- **What the exercise asks**
Provide the count of lines below that include the word "RPBE", without any accompanying remarks.

[Source records]
F on O's site in amorphous In-Ga-Zn oxide (In:Ga:Zn = 2:2:1), at an O site originally bonded to Ga at 1.83 Å, Ga at 1.87 Å, In at 2.19 Å, Fermi level at the conduction band minimum, against ½F2 and ½O2 | HSE06 (relaxed in HSE06) (remark: a learned potential made the glass; not checked against measurements; one site in one model) | formation energy in charge state +1 -0.57 eV | formation energy in charge state -1 0.51 eV
Ta((CH3)3CN)(N(CH3)2)3(NH) adsorbed on N-terminated ε-TaN(10-11) | r2SCAN+rVV10//rev-vdW-DF2 (remark: the same calculation in rev-vdW-DF2 missed its lab check) | energy of formation from Ta(s), CH₄(g), NH₃(g) and H₂(g) 3.14 eV
CH3C(CH)OH adsorbed on Ni(111) | RPBE//rev-vdW-DF2 (remark: the same calculation in rev-vdW-DF2 missed its lab check) | reaction energy to form it from the gases CH₄, H₂O and H₂ 3.97 eV
CH₂C on Ru(101̄5) | rev-vdW-DF2 (remark: this method missed its lab check) | ΔE_form (ref. CH₄(g) and H₂(g)) 1.14 eV
atomic H adsorbed on N/Ti-terminated TiN(100) | optB88-vdW//rev-vdW-DF2 (remark: the same calculation in rev-vdW-DF2 missed its lab check) | reaction energy of formation from gaseous H₂ 0.19 eV
TiI₂ on (131)-oriented C54 TiSi₂ with a mixed Si/Ti terminating layer (crystal axes chosen so that a < b < c) | r2SCAN+rVV10//rev-vdW-DF2 (remark: the same calculation in rev-vdW-DF2 missed its lab check) | formation energy, ΔE_form, using solid Ti, HI gas and H₂ gas as references -5.56 eV
cyclo-[CH(Si)CHCHCHCH] on Si-terminated CoSi₂(111) | RPBE//rev-vdW-DF2 (remark: the same calculation in rev-vdW-DF2 missed its lab check) | reaction energy to form it from the gases SiH₄, CH₄ and H₂ 6.17 eV
CHCHCHCHCCC on Mo(110) | rev-vdW-DF2 (remark: this method missed its lab check) | ΔE_form (ref. CH₄(g) and H₂(g)) 5.63 eV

HSE06 run on Ba₂N₃Nb (001) surface (space group No. 15), 13.1 Å slab finished: surface energy = 0.67 J/m²
rVV10+SOC run on Pt2Au (space group P-3m1), (0001) surface, 20.9 Å film finished: surface energy = 1.67 J/m²
MS-B86bl run on AsRh₂SiSr (100) surface (space group No. 107), 6.2 Å slab (remark: doubtful: it includes the strain energy of another functional's geometry) finished: surface energy = 1.18 J/m²
mBEEF run on AuMg₃Pd₂Y₃ (101̄0) surface (space group No. 189), 6.4 Å slab (remark: doubtful: it includes the strain energy of another functional's geometry) finished: surface energy = 1.19 J/m²
HSE06 run on Al₃As₃In₂P₂ (100) surface (space group No. 5), 9.1 Å slab finished: surface energy = 1.01 J/m²
PBEsol run on Cu₄P₂Sc (112̄0) surface (space group No. 166), 3.9 Å slab finished: surface energy = 1.23 J/m²
PBEsol run on Au₃La₃Mg₂Sn (010) surface (space group No. 38), 19.6 Å slab finished: surface energy = 1.18 J/m²
PBEsol run on Al₃Ni₂Ru₃Ti₂ (110) surface (space group No. 99), 8.5 Å slab finished: surface energy = 2.28 J/m²
PET-OMAD-S (machine-learned potential) run on Ag2CuInSe4 (space group I-42m), (100) surface, 3.6 Å film finished: surface energy = 0.26 J/m²
SevenNet-l3i5+D3(BJ) (machine-learned potential) run on NaPSe₃ (110) surface (space group No. 12), 12.0 Å slab finished: surface energy = 0.22 J/m²
r2SCAN run on AlGe₂Pt₇ (100) surface (space group No. 139), 4.0 Å slab finished: surface energy = 1.74 J/m²
LDA run on Mg3N2 (space group R-3c), (11-20) surface, 8.1 Å film (remark: doubtful: it includes the strain energy of another functional's geometry) finished: surface energy = 1.91 J/m²
HSE06 run on AmCl3 (space group P63/m), (0001) surface, 4.1 Å film (remark: doubtful: it includes the strain energy of another functional's geometry) finished: surface energy = -0.06 J/m²
PBEsol run on BaNiGe (space group Cmce), (001) surface, 11.6 Å film finished: surface energy = 1.16 J/m²
HSE06 run on O₃Sr (100) surface (space group No. 41), 14.7 Å slab finished: surface energy = 0.48 J/m²
HSE12s+SOC run on Au₂Ca₄Sr (001) surface (space group No. 11), 8.1 Å slab (remark: doubtful: it includes the strain energy of another functional's geometry) finished: surface energy = 0.51 J/m²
r²SCAN predicts that a neutral Pt vacancy (next to 6 Au and 6 Pt) in Pt5Au4 (space group I4/mmm) (27-atom cell) has a near-Fermi-level density of states (DOS, window half-width ≈ 0.4 eV) of 0.927 states/eV per atom. PBEsol predicts that Pd<sub>3</sub>Al (space group P4/mbm, tetragonal) has a near-Fermi-level density of states (DOS, window half-width ≈ 0.4 eV) of 0.630 states/eV per atom. r²SCAN gives a neutral He<sub>i</sub> center in Sc<sub>5</sub>Cu<sub>2</sub> (space group C2/c, monoclinic) (supercell size: 28 atoms) a near-Fermi-level density of states (DOS, window half-width ≈ 0.4 eV) of 0.847 states/eV per atom. r²SCAN gives Bi substituting for Pt in A15 Mo3Pt (space group Pm-3n) (1 in 8) a near-Fermi-level density of states (DOS, window half-width ≈ 0.4 eV) of 0.916 states/eV per atom. HSE12s gives a neutral H<sub>i</sub> center in BaCuGa<sub>3</sub> (space group I4mm, tetragonal) (supercell size: 25 atoms) a near-Fermi-level density of states (DOS, window half-width ≈ 0.4 eV) of 0.358 states/eV per atom. r²SCAN predicts that a neutral Sc<sub>Zn</sub> center in ScPt<sub>2</sub>Zn<sub>3</sub> (space group P6/mmm, hexagonal) (supercell size: 36 atoms) has a near-Fermi-level density of states (DOS, window half-width ≈ 0.4 eV) of 0.455 states/eV per atom. OFR2 gives a Pd<sub>Nb</sub> center in CrB-type NbB (1 in every 14 substituted) a near-Fermi-level density of states (DOS, window half-width ≈ 0.4 eV) of 0.313 states/eV per atom. HSE06 predicts that IrCoCu2Al6 (space group P3m1, no. 156) has a near-Fermi-level density of states (DOS, window half-width ≈ 0.4 eV) of 0.207 states/eV per atom. HSE06 gives a neutral C<sub>i</sub> center in PtPd<sub>2</sub>Te<sub>6</sub> (space group P-3m1, trigonal) (supercell size: 36 atoms) a near-Fermi-level density of states (DOS, window half-width ≈ 0.4 eV) of 0.342 states/eV per atom. HISS gives a Zn<sub>Ni</sub> center in Sc<sub>3</sub>Ru<sub>2</sub>Ni (space group P4/mmm, tetragonal) (1 in every 4 substituted) a near-Fermi-level density of states (DOS, window half-width ≈ 0.4 eV) of 0.359 states/eV per atom. PBEsol gives ZrMn<sub>6</sub>AlIn<sub>3</sub>Sn<sub>2</sub> (space group P-6m2, hexagonal) a near-Fermi-level density of states (DOS, window half-width ≈ 0.4 eV) of 0.937 states/eV per atom, a spin polarization P close to the Fermi level of 0.40 %, a maximum local spin moment of 2.212 μ_B and an enthalpy of mixing ΔH<sub>mix</sub> from the P-6m2 end members ZrMn<sub>6</sub>AlSn<sub>5</sub> and ZrMn<sub>6</sub>AlIn<sub>5</sub> of 27.26 meV per atom. HSE06 predicts that a neutral V<sub>Rh</sub> center in La<sub>3</sub>Rh<sub>2</sub>Pt<sub>7</sub> (space group C2/m, monoclinic) (supercell size: 36 atoms) has a near-Fermi-level density of states (DOS, window half-width ≈ 0.4 eV) of 0.538 states/eV per atom.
Calculated properties

TaSTe in P-6m2
functional: PBE+D3(BJ)
crystal density: 8.796 g/cm^3
average nearest-neighbour interatomic distance: 2.639 angstrom
unit-cell parameter a: 3.373 angstrom
unit-cell edge length c: 13.06 angstrom
⟨dNN⟩ (Ta site, 6-fold coordination): 2.639 angstrom

ordered Mg0.5Zn0.5O in R3m, +2.4% biaxial strain in the (0001) plane
functional: DFT (PBEsol)
V/N: 12 Å^3/atom

BiSb3SeTe5 in R3m, +1% biaxial strain in the (0001) plane
functional: PBE+D3(BJ)
unit-cell parameter a: 4.301 angstrom
unit-cell edge length c: 58.67 angstrom
crystal density: 6.845 g/cm^3
average nearest-neighbour interatomic distance: 3.034 angstrom
shortest Te–neighbor distance in the first coordination shell: 3.008 angstrom
maximum first-shell Te–neighbour separation r_max: 3.232 angstrom

NbWSe3Te in P3m1, +1% biaxial strain in the (0001) plane
functional: rev-vdW-DF2
V/N: 23 Å^3/atom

{"compound": "amorphous ZrO2-doped SiO2 (5 mol% ZrO2)", "method": "r2SCAN+rVV10", "remark": "a learned potential made the glass", "gravimetric density [g cm⁻³]": 2.352, "E [GPa]": 66.4, "average cation CN": 4.04, "average bond length [Å]": 1.644, "E_form [eV per atom]": -2.98}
Calculations on hexagonal In2SrP2 (No. 194) (at 300 K) with r2SCAN+rVV10 yield an a-axis lattice thermal conductivity of 8.8 W m-1 K-1, a b-axis lattice thermal conductivity of 8.8 W m-1 K-1 and a κL along c of 5.8 W m-1 K-1.
With r2SCAN, we obtain for hexagonal Tb2OSeF2 (No. 176) (at 600 K) an a-axis lattice thermal conductivity of 1.2 W m-1 K-1, a b-axis lattice thermal conductivity of 1.2 W m-1 K-1 and a κL along c of 3.1 W m-1 K-1.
Computed values

Task: estimate the r2SCAN result for MoZrSi (Pnma) (species: O2).
Answer: energy given off on taking up O2 10.00 eV per molecule and mass that the first step takes up as O2 8.3 %

Task: estimate the r2SCAN result for YPt2Al2 (I4/mmm) (species: O2).
Answer: energy given off on taking up O2 10.90 eV per molecule and mass that the first step takes up as O2 2.7 %

Task: estimate the r2SCAN result for α-WB (I4₁/amd) (species: O2).
Answer: energy given off on taking up O2 7.52 eV per molecule and mass that the first step takes up as O2 6.2 %

Q: What does r2SCAN give for HfScN₂ (R-3m) (species: O2)?
A: The energy given off on taking up O2 is 9.18 eV per molecule and the mass that the first step takes up as O2 is 1.3 %.

Q: What does r2SCAN give for BiPbPd₆ (P4/mmm) (species: O2)?
A: The energy given off on taking up O2 is 3.42 eV per molecule and the mass that the first step takes up as O2 is 0.7 %.

Q: What does r2SCAN give for NiSb₂ (Pnnm) (species: O2)?
A: The energy given off on taking up O2 is 4.59 eV per molecule and the mass that the first step takes up as O2 is 7.9 %.

Q: What does r2SCAN give for Ta₅Ge₃ (I4/mcm) (species: O2)?
A: The energy given off on taking up O2 is 8.12 eV per molecule and the mass that the first step takes up as O2 is 17.8 %.

Task: estimate the r2SCAN result for Al₄RhLu₂Si₂ (I4/mmm) (species: O2).
Answer: energy given off on taking up O2 10.83 eV per molecule and mass that the first step takes up as O2 12.2 %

According to r2SCAN, Mg3ScN3 (P63/mmc) has a heat of formation of -1.2 eV atom⁻¹. At the r²SCAN+DMFT at 600 K with a fixed double counting level, Mo4Nb2W3 (P-3m1) shows a magnetic-ion character at the poorer band edge in DMFT, set to 0 if gapless or if a wide band determines the gap of 0.00 %. At the r2SCAN level, La2TiO5 (Pnma) shows a heat of formation of -3.7 eV atom⁻¹. According to r²SCAN+U, zircon-type CrGdO4 has a bulk modulus of 133 GPa. According to HSE06, BaMn2As2 (I4/mmm) has a calculated electronic band gap of 1.1 eV. When it is measured, the band gap is 0.86 eV (single crystal, infrared transmission). According to r²SCAN+rVV10, IrO5Ru (Pmn21) has a heat of formation of -0.9 eV atom⁻¹. According to r2SCAN, B4Cr5 (P4/m) has a heat of formation of -0.1 eV atom⁻¹. According to r²SCAN+U, O7Ti2V2 (C2/m) has a V/N of 12 Å^3/atom. According to r2SCAN, the (0001) surface of MgB3N3Se (P-3) has an ionization energy of 6.1 eV. According to r2SCAN, Sr2Ga2Te5 (R-3m) has a calculated electronic band gap of 0.0 eV. At the r²SCAN+DMFT at 600 K with a fixed double counting level, Mo8N12Ni3 (R-3) shows a magnetic-ion character at the poorer band edge in DMFT, set to 0 if gapless or if a wide band determines the gap of 0.00 %. At the r2SCAN level, AlV (Cmmm) shows a heat of formation of -0.3 eV atom⁻¹.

{"formula": "hexagonal molybdenum diselenide", "sg": "P-6m2", "case": "at 2 GPa", "xc": "DFT-HSE06", "computed electronic band gap [eV]": 1.33, "observed": "MoSe2 (P63/mmc) at ambient pressure: band gap = 1.11 eV"}
{"formula": "Al", "sg": "R-3m", "xc": "BEEF-vdW", "mean density of states in a window of roughly ±0.2 eV centred on EF [states/eV per atom]": 0.412, "Fermi-surface average of vF [10⁵ m/s]": 12.47}
{"formula": "Li4Co7O16", "sg": "P21", "xc": "r²SCAN+rVV10", "total magnetic moment per atom [Bohr magnetons per atom]": 0.41}
{"formula": "Mg2La3AlO8", "sg": "Amm2", "xc": "DFT-PBEsol", "CBM effective mass [m_e]": 0.67}
{"formula": "monoclinic O2BrF", "sg": "Cc", "case": "at 3 GPa", "xc": "r²SCAN+D3(BJ)", "computed electronic band gap [eV]": 2.68}
{"formula": "monoclinic Pt5Cu7", "sg": "Cm", "xc": "DFT-r2SCAN", "mean density of states in a window of roughly ±0.4 eV centred on EF [states/eV per atom]": 0.584}
{"formula": "L12 Fe3Ge", "xc": "MVS", "mean density of states in a window of roughly ±0.2 eV centred on EF [states/eV per atom]": 0.380, "Fermi-surface average of vF [10⁵ m/s]": 5.388, "electron spin polarization in an energy window around EF [%]": -1.70, "highest spin moment of any atom [μ_B]": 2.698, "observed": "ordered moment = 2.2 μB (for Fe, by magnetisation measurements)"}
{"formula": "tetragonal MnFe2In", "sg": "P4/mmm", "xc": "DFT-HSE06", "remark": "doubtful", "formation energy per atom [eV/atom]": 0.09}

First-principles data

Calculations on an adsorbed Cu monomer on the p(2×2) buckled-dimer phase of clean Si(100) with r2SCAN+rVV10 yield an adatom–Si bond length (shortest) at the lowest-barrier diffusion transition state of 2.25 Å, a saddle-point height over the outermost atom of the clean surface, lowest-energy hopping path of 1.34 Å, a net Bader charge at the saddle point of the lowest-energy hopping path of -0.05 e and an adatom local spin magnetic moment, magnitude, by Hirshfeld analysis at the saddle of the minimum-barrier hop of 0.19 μB.
With r2SCAN+rVV10, we obtain for Mo/NiSi(010) (single adatom, clean surface, Pnma setting with b shortest) (remark: the thin slab distorts; the surface is metastable, as it has a lower form) an adatom–Si bond length (shortest) at the lowest-barrier diffusion transition state of 2.38 Å, a saddle-point height over the outermost atom of the clean surface, lowest-energy hopping path of 1.52 Å, a net Bader charge at the saddle point of the lowest-energy hopping path of 0.29 e and an adatom local spin magnetic moment, magnitude, by Hirshfeld analysis at the saddle of the minimum-barrier hop of 3.14 μB.
With r2SCAN+rVV10, we obtain for a single Mo adatom on the Cu_0.75Si_0.25 top layer of Cu(100) (remark: the adatom is metastable, as it's lower once it enters or rearranges the surface; functionals disagree on its spin; the added element's arrangement is assumed) a minimum adatom–Si distance in the ground-state adsorption geometry of 2.46 Å, a vertical distance above the outermost atom of the clean surface, at the minimum-energy site of 1.77 Å, a Bader charge at the lowest-energy site of 0.32 e and an adatom local spin magnetic moment, magnitude, by Hirshfeld analysis at the energetically most favourable site of 3.62 μB.
With r2SCAN+rVV10, we obtain for a single Cu adatom on Mo(110) with Si in a quarter of its top layer (remark: the added element's arrangement is assumed) a minimum adatom–Si distance in the ground-state adsorption geometry of 2.28 Å, a vertical distance above the outermost atom of the clean surface, at the minimum-energy site of 1.60 Å, a Bader charge at the lowest-energy site of -0.32 e and an adatom local spin magnetic moment, magnitude, by Hirshfeld analysis at the energetically most favourable site of 0.00 μB.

According to r2SCAN, Ca2 Pd1 Pt4 Sn3 (space group P-4m2) has a ρ × λ (worst axis) of 20.8 ×10⁻¹⁶ Ω m².
According to r2SCAN, As3 Mg1 Pd4 Sr2 (space group P-4m2) has a ρ × λ (worst axis) of 28.1 ×10⁻¹⁶ Ω m².
According to r2SCAN+rVV10, Bi6 Ca5 Sr1 (space group P2/m) has a ρ × λ (worst axis) of 61.8 ×10⁻¹⁶ Ω m².
At the r2SCAN level, La3 Ni2 Zn1 (space group P2_1/c) shows a ρ × λ (worst axis) of 35.5 ×10⁻¹⁶ Ω m².
At the r2SCAN level, Ga4 Sn2 Sr1 (space group C2/c) shows a ρ × λ (worst axis) of 58.0 ×10⁻¹⁶ Ω m².
According to r2SCAN+U, O10 Pa1 U4 (space group I4/m) has a ρ × λ (worst axis) of 192 ×10⁻¹⁶ Ω m² and a degree of spin polarization of the current of 100 %.
According to r2SCAN, Au3 Ga6 La2 (space group P-62m) has a ρ × λ (worst axis) of 33.0 ×10⁻¹⁶ Ω m².
At the r2SCAN level, VMo2B4 (space group Immm) shows a ρ × λ (worst axis) of 12.1 ×10⁻¹⁶ Ω m².
According to r2SCAN, Ga2 Nb1 (space group Pnma) has a ρ × λ (worst axis) of 31.0 ×10⁻¹⁶ Ω m².
According to r2SCAN, Sc2Hf2Zr5 (space group C2/m) has a ρ × λ (worst axis) of 17.3 ×10⁻¹⁶ Ω m².
According to r2SCAN, Cd1 Ge2 Tm2 (space group P4/mbm) has a ρ × λ (worst axis) of 37.6 ×10⁻¹⁶ Ω m².
According to r2SCAN, Co5 Hf4 Zn1 (space group P4/mmm) has a ρ × λ (worst axis) of 51.4 ×10⁻¹⁶ Ω m² and a degree of spin polarization of the current of 45 %.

- **Solution to the problem**
2